Purely Payroll UK Summit: Scaling new heights Purely Payroll UK Summit: Scaling new heights

Purely Payroll UK Summit: Scaling new heights
30 Apr 2016

From Mount Everest to tax and termination, this year’s Purely Payroll summit provided inspiration and information in equal amounts. Working in payroll can indeed feel like scaling a mountain at times. Those attending Purely Payroll’s UK Payroll Summit however, perhaps weren’t expecting inspiration to come direct from a mountain top, or actually seven in total.

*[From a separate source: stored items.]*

Crystal & Space group & Case & Functional & Remark & Result & experiment \\
\hline
S & #154 & [1$\bar{1}$00] axis strained uniaxially by +3% & GW (G0W0@PBE) & - & calculated band gap 2.93 eV & unstrained S (Fddd): band gap 2.5 eV \\
LaZn & #221 & same cell size and shape as YZn & PET-OMat-S (machine-learned potential) & - & bulk modulus 80 GPa & - \\
S$_{8}$Sn$_{3}$Zr & #166 & [0001] axis strained uniaxially by +0.8% & PET-OMat-S (machine-learned potential) & - & lowest optical phonon at the zone centre (negative if imaginary) 26.46 cm⁻¹ & - \\
Ta5NbN6 & P-6 & - & GGA-PBEsol & - & formation energy -1.37 eV per atom & - \\
Ho2FeSi2 (holmium iron silicide) & C2/m & - & GGA-PBE & - & formation energy -0.71 eV per atom & - \\
GaTe$_{4}$V & #10 & [001] axis strained uniaxially by -1.5% & PW91 & - & density of states within about 0.4 eV of the Fermi level 0.578 states/eV per atom; largest spin moment on one atom 1.587 μB & - \\
C$_{6}$PbSi$_{5}$ & #156 & (10$\bar{1}$0) plane strained biaxially by +0.8% & PET-MAD-S 1.6 (machine-learned potential) & - & energy relative to the unstrained cell 2.171 meV/atom; mean in-plane stress, positive in tension 3.547 GPa & - \\
Cd$_{2}$MgTe$_{5}$Zn$_{2}$ & #44 & (001) plane strained biaxially by -2% & GGA-PBEsol & - & volume 30.9 Å³ per atom & - \\
GeSe$_{6}$Sn$_{2}$ & #162 & ε$_{biax}$ = +2.4% in the (0001) plane, all other strains zero & TASK & - & calculated smallest direct gap 1.329 eV & - \\
KNi2Se2 & I4/mmm & +0.8% biaxial strain in the (001) plane & GGA-PBE & - & volume 20.7 Å³ per atom & unstrained KNi2Se2 (I4/mmm): volume 20.49 Å³/atom (diffraction) \\
Os2Hg2O7 & Fd-3m & - & GGA-PBEsol & doubtful: it includes the strain energy of another functional's geometry & formation energy -0.83 eV per atom & - \\
AlGa$_{3}$O$_{6}$ & #146 & [11$\bar{2}$0] axis strained uniaxially by +1.2% & GGA-PBEsol & - & volume 9.5 Å³ per atom & - \\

rhombohedral CuMgO₂ (space group R3m, No. 160) was studied in PBEsol, where its electronic DOS in a window of about ±0.2 eV centered on the Fermi energy equals 0.747 states/eV per atom and its ⟨vF⟩ equals 1.911 10⁵ m/s.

{"compound": "orthorhombic platinum monogermanide", "method": "r²SCAN, from the Fermi surface", "directionally averaged Drude plasma energy [eV]": 4.51}
{"compound": "Ni2 Sc3", "space_group": "R-3", "method": "r²SCAN+rVV10, from the Fermi surface", "directionally averaged Drude plasma energy [eV]": 1.75}
{"compound": "C2 Si1 Ta4", "space_group": "Cmcm", "method": "r²SCAN, from the Fermi surface", "directionally averaged Drude plasma energy [eV]": 3.03}
{"compound": "C2 Nb3", "space_group": "C2/m", "method": "r²SCAN+rVV10, from the Fermi surface", "directionally averaged Drude plasma energy [eV]": 3.64}
{"compound": "Al8 Ca1 Cu4", "space_group": "I4/mmm", "method": "r²SCAN, from the Fermi surface", "directionally averaged Drude plasma energy [eV]": 4.50}
{"compound": "Hf4 Li1 Te8", "space_group": "C2/m", "method": "r²SCAN, from the Fermi surface", "directionally averaged Drude plasma energy [eV]": 2.43}
{"compound": "rock-salt ScAs", "space_group": "Fm-3m", "method": "r²SCAN, from the Fermi surface", "directionally averaged Drude plasma energy [eV]": 2.62}
{"compound": "Ag2 Bi2 Sr1", "space_group": "P4/nmm", "method": "r²SCAN, from the Fermi surface", "directionally averaged Drude plasma energy [eV]": 4.15}
{"compound": "Li3 Sr3 Zn1", "space_group": "Imm2", "method": "r²SCAN, from the Fermi surface", "directionally averaged Drude plasma energy [eV]": 3.41}
{"compound": "Co4 Si3 Zn1", "space_group": "R3", "method": "r²SCAN, from the Fermi surface", "directionally averaged Drude plasma energy [eV]": 1.43}
{"compound": "NbO (niobium(II) oxide)", "space_group": "Pm-3m", "method": "r²SCAN, from the Fermi surface", "directionally averaged Drude plasma energy [eV]": 5.25}
{"compound": "MgAg5Al2", "space_group": "Immm", "method": "r²SCAN, from the Fermi surface", "directionally averaged Drude plasma energy [eV]": 6.49}
{"compound": "Ir3 Y1", "space_group": "R-3m", "method": "r²SCAN, from the Fermi surface", "directionally averaged Drude plasma energy [eV]": 3.09}
{"compound": "Ca1 Ga4 Ni1", "space_group": "Cmcm", "method": "r²SCAN, from the Fermi surface", "directionally averaged Drude plasma energy [eV]": 5.43}
{"compound": "Hf3Rh", "space_group": "I-42m", "method": "r²SCAN, from the Fermi surface", "directionally averaged Drude plasma energy [eV]": 1.78}
{"compound": "CaSb3O7", "space_group": "Pnma", "method": "r²SCAN, from the Fermi surface", "directionally averaged Drude plasma energy [eV]": 1.44}
{"compound": "Ca3 Pd1", "space_group": "Pnma", "method": "r²SCAN, from the Fermi surface", "directionally averaged Drude plasma energy [eV]": 2.66}
{"compound": "Ag2 Si1", "space_group": "Fm-3m", "method": "r²SCAN, from the Fermi surface", "directionally averaged Drude plasma energy [eV]": 8.40}
{"compound": "Ir3 Mo1", "space_group": "P6_3/mmc", "method": "r²SCAN, from the Fermi surface", "directionally averaged Drude plasma energy [eV]": 5.61}
{"compound": "LaIrGa6", "space_group": "P4/mmm", "method": "r²SCAN, from the Fermi surface", "directionally averaged Drude plasma energy [eV]": 4.90}
{"compound": "La1 Pd6 Zr1", "space_group": "P4/mmm", "method": "r²SCAN, from the Fermi surface", "directionally averaged Drude plasma energy [eV]": 3.77}
{"compound": "As4 Ba3 Zn2", "space_group": "C2/m", "method": "r²SCAN+rVV10, from the Fermi surface", "directionally averaged Drude plasma energy [eV]": 0.97}
{"compound": "Sc3SiN", "space_group": "Cmcm", "method": "r²SCAN, from the Fermi surface", "directionally averaged Drude plasma energy [eV]": 3.43}
{"compound": "C4 Hf3 Ta1", "space_group": "R-3m", "method": "r²SCAN, from the Fermi surface", "directionally averaged Drude plasma energy [eV]": 4.90}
DFT results

Q: What does DFT (PBEsol) give for a (110) slab of RhIrW2 (~8 Å thick, outermost Rh replaced by Co)?
A: The average distance from each atom to its closest neighbor is 2.585 angstrom, the z_max − z_min of the atomic positions is 5.644 angstrom and the distance from a substituent to the closest unsubstituted atom of the slab is 2.523 angstrom.

Task: estimate the r2SCAN+SOC result for a Bi4Y5Se(110) slab (I4/m, no. 87) (thickness t = 20.6 Å).
Answer: mean density of states in a window of roughly ±0.2 eV centred on E_F 0.292 states/eV per atom

Q: What does DFT-LDA give for Cu-site Ir (Ir_Cu) in CuC2N3 (Cmcm, no. 63) (sublattice concentration 1/6) (remark: doubtful: the moment doesn't fit the electron count, so bands are partly filled on this k-mesh)?
A: The calculated largest energy gap near the Fermi level is 0.833 eV and the calculated gap between the highest occupied and lowest unoccupied levels is 0.000 eV.

Q: What does HSE06 hybrid DFT give for the (110) surface of Hf5CoZn4 (P4/mmm) (6.8 Å film)?
A: The work function is 4.37 eV.

Task: estimate the PET-OMat-S (machine-learned potential) result for a KHI2(100) slab (I4/mcm, no. 140) (thickness t = 11.8 Å).
Answer: specific surface energy 0.05 J m-2

Task: estimate the DFT (PBEsol) result for RhZrAs (P-62m, no. 189).
Answer: mean density of states in a window of roughly ±0.2 eV centred on E_F 0.457 states/eV per atom, VRH shear modulus G 80.23 GPa, Young's modulus (Voigt–Reuss–Hill average) 211.2 GPa, elastic stiffness constant C11 286.2 GPa, elastic stiffness constant C12 139.8 GPa and elastic stiffness constant C13 148.3 GPa

Q: What does HSE06 hybrid DFT give for a neutral As-site vacancy (V_As) (site 2 of 2) in Al3N2As (P3m1, no. 156) (48 atoms per supercell)?
A: The mean density of states in a window of roughly ±0.4 eV centred on E_F is 0.065 states/eV per atom.

Q: What does r2SCAN meta-GGA give for a RbSbTe2(11-20) slab (R3m, no. 160) (thickness t = 6.7 Å)?
A: The ionization potential (IP) is 4.17 eV.

Task: estimate the r2SCAN meta-GGA result for the (010) surface of Gd2B3C2 (Cmmm) (13.6 Å film).
Answer: mean density of states in a window of roughly ±0.2 eV centred on E_F 0.297 states/eV per atom, spin polarization ratio near the Fermi energy -13.80 % and largest atomic spin magnetic moment 7.117 μ_B

Task: estimate the r2SCAN+rVV10 result for a neutral H interstitial defect (H_i) in Pd3As (P1, no. 1) (32 atoms per supercell).
Answer: mean density of states in a window of roughly ±0.4 eV centred on E_F 0.377 states/eV per atom

Q: What does r2SCAN meta-GGA give for a neutral Cu interstitial defect (Cu_i) in HgCd2Se3 (Cm, no. 8) (30 atoms per supercell)?
A: The largest atomic shift in the host crystal is 0.265 angstrom.

Task: estimate the DFT (PBEsol) result for Ga4Au3PdBa2 (P-4m2, no. 115).
Answer: mean density of states in a window of roughly ±0.4 eV centred on E_F 0.519 states/eV per atom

crystal & system & functional & remark & adsorption energy (negative if bound) [eV] \\
\hline
TiCl$_{4}$ on a Si$_{0.5}$Ge$_{0.5}$(100) slab with Si-bound OH and Ge-bound H on each dimer, on alternating sides of the row & adsorbed as the whole molecule, 0.82 per square nanometre & HSE06-D3//r2SCAN+rVV10 & not checked against measurements; one random arrangement of the alloy & -1.02 \\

Computed values

formula  symmetry  functional  result
AuKSe2O8  P-1, triclinic  WC  theoretical band gap 2.14 eV
CsCdTlCl6 (cesium cadmium thallium chloride)  P312, trigonal  MACE-MPA-0 (machine-learned potential)  Voigt–Reuss–Hill shear modulus 4.18 GPa; Hill Young's modulus EH 10.70 GPa; elastic modulus C11 24.04 GPa; elastic modulus C12 11.95 GPa; elastic modulus C13 3.95 GPa; elastic modulus C33 6.14 GPa
CsK2OCl  P4/mbm  SevenNet-l3i5 (machine-learned potential)  elastic modulus C44 6.80 GPa; Poisson's ratio from the Hill-averaged bulk and shear moduli 0.237; longitudinal wave velocity of the polycrystalline aggregate 3.233 km/s; vt (polycrystal) 1.897 km/s; elastic Debye temperature θD 197.9 K
Hg2Mg2S2SeTe  Cm, monoclinic  DFT-HSE06  effective mass of electrons 0.15 mₑ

DFT results

r2SCAN+U predicts that URb2Br2Cl4 (space group C2/m) has an effective valence band density of states (300 K) of 5.2e+20 cm^-3, an energy offset ΔE to the next same-spin valence band of 0.02 eV and a magnitude of the VBM offset between spin channels of 1.27 eV.
r2SCAN+U gives CoMnCr2O6 (cobalt manganese chromium oxide) (space group R3) an effective valence band density of states (300 K) of 6.6e+20 cm^-3, an energy offset ΔE to the next same-spin valence band of 0.02 eV and a magnitude of the VBM offset between spin channels of 0.67 eV.
DFT (r2SCAN) gives Cs5AmO6 (cesium americium oxide) (space group C2/m) an effective valence band density of states (300 K) of 4.2e+20 cm^-3, an energy offset ΔE to the next same-spin valence band of 0.85 eV and a magnitude of the VBM offset between spin channels of 0.93 eV.
r2SCAN+U predicts that LuVF6 (space group C2/m) has an effective valence band density of states (300 K) of 9.2e+20 cm^-3, an energy offset ΔE to the next same-spin valence band of 0.00 eV and a magnitude of the VBM offset between spin channels of 2.67 eV.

First-principles data

r²SCAN gives a Ba<sub>3</sub>Al<sub>2</sub>Si<sub>3</sub>(0 1 0) slab in Cmcm, #63 (remark: on (010), C next to Ba, H to Ba and Si) a barrier to splitting adsorbed CH4 in r2SCAN of 1.14 eV, a barrier to splitting gaseous CH4 in r2SCAN of 1.015 eV, an energy of CH4's fragments side by side in r2SCAN of 0.42 eV and a transition-state energy for splitting CH4 in r2SCAN of 1.01 eV.
r²SCAN gives a Ga<sub>5</sub>As<sub>3</sub>Te<sub>3</sub>(0 1 0) slab in Pmm2, #25 (remark: on the GaTe side of (010), next to Ga) a barrier to splitting adsorbed CH4 in r2SCAN of 1.67 eV, a barrier to splitting gaseous CH4 in r2SCAN of 1.568 eV and a transition-state energy for splitting CH4 in r2SCAN of 1.57 eV.
r²SCAN gives a Ca<sub>2</sub>Ga<sub>2</sub>O<sub>5</sub>(0 1 0) slab in Ima2, #46 (remark: on (010), C next to Ga, H to Ca and O) a barrier to splitting adsorbed CH4 in r2SCAN of 1.07 eV, a barrier to splitting gaseous CH4 in r2SCAN of 0.829 eV and a transition-state energy for splitting CH4 in r2SCAN of 0.83 eV.
r²SCAN predicts that a SrNi<sub>4</sub>Sn<sub>2</sub>(1 0 0) slab in I4/mcm, #140 (remark: on (100), C next to Ni and Sr, H to Ni) has a barrier to splitting adsorbed CH4 in r2SCAN of 0.97 eV, a barrier to splitting gaseous CH4 in r2SCAN of 0.77 eV, an energy of CH4's fragments side by side in r2SCAN of 0.31 eV and a transition-state energy for splitting CH4 in r2SCAN of 0.77 eV.
r²SCAN gives the (0001) surface of Ca9Ge5 in P63/m (remark: on (0001), C next to Ca, H to Ca and Ge) a barrier to splitting adsorbed CH4 in r2SCAN of 0.98 eV, a barrier to splitting gaseous CH4 in r2SCAN of 0.839 eV and a transition-state energy for splitting CH4 in r2SCAN of 0.84 eV.
r²SCAN predicts that a Nd<sub>2</sub>Ru<sub>2</sub>O<sub>7</sub>(1 1 0) slab in Fd-3m, #227 (remark: on (110), C next to Ru, H to O and Ru) has a barrier to splitting adsorbed CH4 in r2SCAN of 0.85 eV, a barrier to splitting gaseous CH4 in r2SCAN of 0.67 eV and a transition-state energy for splitting CH4 in r2SCAN of 0.67 eV.
r²SCAN gives a Hf<sub>5</sub>Ge<sub>3</sub>(0001) slab in P6<sub>3</sub>/mcm, #193 (remark: on the Hf side of (0001), next to Hf) a barrier to splitting adsorbed CH4 in r2SCAN of 0.45 eV, a barrier to splitting gaseous CH4 in r2SCAN of 0.151 eV, an energy of CH4's fragments side by side in r2SCAN of -1.41 eV and a transition-state energy for splitting CH4 in r2SCAN of 0.15 eV.
r²SCAN gives a Cu<sub>2</sub>CdGeTe<sub>4</sub>(0 1 0) slab in Pmn2<sub>1</sub>, #31 (remark: on (010), next to Cu) a barrier to splitting adsorbed CH4 in r2SCAN of 2.34 eV, a barrier to splitting gaseous CH4 in r2SCAN of 2.27 eV and a transition-state energy for splitting CH4 in r2SCAN of 2.27 eV.
r²SCAN predicts that an ordered In<sub>0.75</sub>Ga<sub>0.25</sub>P(1 0 0) slab in P-43m, #215 (remark: on (100), C next to In, H to P) has a barrier to splitting adsorbed CH4 in r2SCAN of 1.71 eV, a barrier to splitting gaseous CH4 in r2SCAN of 1.623 eV, an energy of CH4's fragments side by side in r2SCAN of -0.01 eV and a transition-state energy for splitting CH4 in r2SCAN of 1.62 eV.
r²SCAN gives the (101) surface of Pt3Ge in I4/mcm (remark: on (101), next to Pt) a barrier to splitting adsorbed CH4 in r2SCAN of 0.73 eV, a barrier to splitting gaseous CH4 in r2SCAN of 0.648 eV, an energy of CH4's fragments side by side in r2SCAN of -0.02 eV and a transition-state energy for splitting CH4 in r2SCAN of 0.65 eV.
r²SCAN predicts that a La<sub>3</sub>Cu<sub>3</sub>In(1 3 0) slab in Cmcm, #63 (remark: on (130), C next to La, H to Cu and La) has a barrier to splitting adsorbed CH4 in r2SCAN of 0.83 eV, a barrier to splitting gaseous CH4 in r2SCAN of 0.613 eV, an energy of CH4's fragments side by side in r2SCAN of -0.59 eV and a transition-state energy for splitting CH4 in r2SCAN of 0.61 eV.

First-principles data

According to r²SCAN+rVV10, ordered Ti2Mo0.5W0.5SeTe5 (space group #8) has a V/N of 26.1 Å³ per atom.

Calculated properties

crystal	symmetry	functional	result
AuSnIrSe$_3$	Cmcm	r²SCAN	N(E$_F$) including spin-orbit coupling 0.43 per eV per atom
FeTi$_3$S$_6$	R-3	r²SCAN	bulk modulus K 67 GPa
Rb$_2$Mg$_3$GeAs$_4$	C222	r2SCAN+rVV10	Rb 4p orbital occupancy per atom 6.0; centre of gravity of the occupied Rb 4p states with respect to the top of the valence band -11.43 eV; Ge 4s orbital occupancy per atom 1.3; centre of gravity of the occupied Ge 4s states with respect to the top of the valence band -9.07 eV; Ge 4p orbital occupancy per atom 2.6; As 4s orbital occupancy per atom 1.8
Y3Zn2Al3	Cmcm	r²SCAN	Bader partial charge averaged over Y sites 1.51 e; Bader partial charge averaged over Zn sites -1.54 e; Bader partial charge averaged over Al sites -0.48 e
Calculated properties

* Ba2SrIrO6 (Fm-3m): GAM formation energy per atom -1.75 eV/atom
* Tl6AlGaPtO8 (#216): HSE (remark: doubtful: it includes the strain energy of another functional's geometry) formation energy per atom -1.15 eV/atom
* Ac2HfN2S2 (I4/mmm): HSE formation energy per atom -2.10 eV/atom
* LuAu2Sn (#225): HSE (remark: doubtful: it includes the strain energy of another functional's geometry) formation energy per atom -0.64 eV/atom
* ScCoGa5 (#123): HSE formation energy per atom -0.41 eV/atom
* Ba2IrS6 (#225): r²SCAN formation energy per atom -0.94 eV/atom
* CeMn3B2 (P6/mmm): SOGGA formation energy per atom -0.35 eV/atom
* Zr3Ga3Al2 (#47): GGA-PBEsol formation energy per atom -0.55 eV/atom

Calculated properties

[PET-OMAD-S+D3(BJ) (machine-learned potential)] AgMgCsS2 (Cmme), +1.5% isotropic strain within the (010) plane: mean atomic volume = 25 Å³ per atom
[hybrid DFT (HSE06)] AuPt2Mg3 (P4/mmm): E_f = -0.8 eV atom⁻¹
[SOGGA11] Hf2TiTe6 (C2/m) (remark: doubtful: it includes the strain energy of another functional's geometry): E_f = -0.9 eV atom⁻¹
[hybrid DFT (HSE06)] CoPt2Ni (P4/mmm) (remark: doubtful): E_f = -0.4 eV atom⁻¹
[DFT (r2SCAN)] ordered RhCd0.5Hg1.5 (Cmmm), -3% uniaxial strain parallel to [010]: unit-cell edge length a = 4.268 angstrom, b-axis length = 12.49 angstrom, lattice parameter c = 4.018 angstrom, mass per unit volume = 14.26 g/cm3, average nearest-neighbour interatomic distance = 2.831 angstrom, shortest bond length from Cd to its first coordination sphere = 2.899 angstrom
[DFT-LDA] Hf2GeN4 (I-42d), -1.2% uniaxial strain parallel to [001]: computed E_g = 1.4 eV
[DFT (r2SCAN)] cubic BaSi2, +1.2% isotropic strain within the (001) plane: lowest q = 0 optical phonon frequency ν_opt (minus sign if imaginary) = 56.56 cm⁻¹
[hybrid DFT (HSE06)] MoTa4VC6 (P-3m1): computed E_g = 0.0 eV
[DFT (r2SCAN)] BiLaNa2SeS3 (Pm): mass per unit volume = 4.633 g/cm3, average nearest-neighbour interatomic distance = 2.886 angstrom, unit-cell edge length a = 7.173 angstrom, b-axis length = 4.176 angstrom, lattice parameter c = 7.217 angstrom, lattice parameter β (conventional cell) = 109.4 deg
[MACE-MPA-0 (machine-learned potential)] ZnAgSbO4 (I-4) (remark: without LO-TO splitting): highest optical phonon frequency at Γ = 693 cm⁻¹
[DFT-LDA] AlSc2N3 (I4/mmm), +1.5% uniaxial strain parallel to [001]: computed minimum direct band gap = 0.316 eV
[hybrid DFT (HSE06)] K2Mg3SiP4 (C222): computed minimum direct band gap = 2.480 eV
[MACE-MPA-0 (machine-learned potential)] NaAg4Br5 (I4/mmm), -0.8% biaxial strain in the (001) plane: lowest q = 0 optical phonon frequency ν_opt (minus sign if imaginary) = 20.78 cm⁻¹
[GFN1-xTB (tight binding)] Al2GaP3 (P3m1), -3.6% isotropic strain within the (0001) plane: mean atomic volume = 21 Å³ per atom
[DFT (PBEsol)] ZrWSiGe (Pmm2): N(E) within ~0.2 eV of E_F = 0.387 states/eV per atom
[DFT (PBEsol)] Hf2Ta2CN3 (P4mm), on the lattice of Hf2Zr2CN3: N(E) within ~0.2 eV of E_F = 0.344 states/eV per atom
First-principles data

ScBN<sub>2</sub> [P-3m1], cell parameters taken from AlBN<sub>2</sub> by LDA (remark: doubtful) -> electronic DOS in a window of about ±0.2 eV centered on the Fermi energy 0.472 states/eV per atom
trigonal Pd3AgCoIn [No. 156] by GGA-PBEsol -> electronic DOS in a window of about ±0.2 eV centered on the Fermi energy 1.179 states/eV per atom, spin polarization near the Fermi level -69.14 %, maximum spin magnetic moment on a single atom 1.920 μ_B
First-principles data

HSE03 run on SnGePCl, sheet, +0.75% biaxial strain in its plane finished: ionization potential (IP) = 5.8 eV
PBE run on gallium telluride (GaTe), 2D sheet finished: ionization potential (IP) = 5.3 eV
PBE+D3 run on BiSbTe3, 2D sheet finished: ionization potential (IP) = 4.4 eV
r2SCAN run on AlGaTe2, 2D sheet, biaxial in-plane strain ε = +1.6% (remark: doubtful) finished: ionization potential (IP) = 5.7 eV
RPBE run on HfSe6TiZr, 2D sheet, biaxial in-plane strain ε = +1.5% finished: ionization potential (IP) = 5.5 eV
PBE run on AlGe2S5Sb, 2D sheet, biaxial in-plane strain ε = +1.6% (remark: doubtful) finished: ionization potential (IP) = 5.1 eV
PBEsol run on Bi2GeTe4, 2D sheet (remark: doubtful) finished: ionization potential (IP) = 5.3 eV
PW91+U run on copper tungsten sulfide (Cu2WS4), 2D sheet finished: ionization potential (IP) = 5.9 eV
HSE06 run on Mo3SSe5, 2D sheet, biaxial in-plane strain ε = +1.5% (remark: doubtful) finished: ionization potential (IP) = 6.0 eV
BLYP+D3 run on antimony sulfide (Sb2S3), 2D sheet, biaxial in-plane strain ε = +1% finished: ionization potential (IP) = 5.8 eV
r2SCAN+rVV10 run on Hf2S2Se4Zr, 2D sheet, uniaxially strained in-plane by +2.25%, normal to a shortest lattice vector (remark: doubtful) finished: ionization potential (IP) = 6.1 eV
PBE run on SnBiSbTe4, sheet, +1% biaxial strain in its plane finished: ionization potential (IP) = 5.1 eV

The keynote presentation at this year’s event was given by Ania Lichota who, while working in operations at investment bank UBS, climbed to the top of seven of the highest mountain summits around the world: Everest in the Himalayas, Kilimanjaro in Tanzania, Elbrus in Russia, Aconcagua in Argentina, Mount Vinson in Antarctica, Mount McKinley in North America and Carstensz Pyramid in Indonesia.

What made the Seven Summits achievement even more incredible was that prior to the challenge Ania had no technical climbing expertise, admits she wasn’t particularly fit, was afraid of the cold and an amateur at high altitude. She also had an extremely demanding day job.

Today she explains that climbing is not only a way to spend her free time but also a way to build character. “Mountaineering has transformed my private and professional life,” she says.

What can scaling seven summits teach payroll professionals?

Ania, now an executive coach, provided a fascinating insight into the challenges of each individual summit and related her experiences to lessons in life, work and leadership. Kilimanjaro taught her much about self-knowledge and how having emotional ownership of your life can help you in corporate life.

Elbrus was all about self-reference and the importance of not comparing yourself to others as well as getting the basics of good leadership in place. And on Everest, when in the grip of the elements with no control over what happens next, she learnt not just to appreciate the vulnerability but enjoy it.

“I just took millions of small steps”. Ania said she aimed to set delegates up for the day and there can be no doubt that she achieved that.

What we learned from the morning sessions

Each year at the Purely Payroll summit we strive to put together a programme that will tick as many boxes as possible for as many delegates as possible. Stream one kicked off with a session on tax and termination packages and was followed by a talk devoted to re-engineering the payroll department, entitled Joining the Dots by Roz Bendo, managing director, head of international HR operations EMEA and APAC at BNY Mellon. And its not just the technical side; Roz emphasised the importance of collaborative working, relationships and teamwork and gave practical advice on setting key performance indicators.

The morning session of stream two included a pensions update and hot topics for the public sector, while stream three focused on what can go wrong in payroll transformation projects and the European permanent establishment payroll issues. During lunch, delegates had the opportunity to visit the exhibitor stands with Accentra, Advanced, Bacs, Frontier Software, HR Comparison, MidlandHR, Nest and Pensionsync all in attendance. First prize for most desirable freebie had to be the cuddly Dalmatian on a stick from Bacs.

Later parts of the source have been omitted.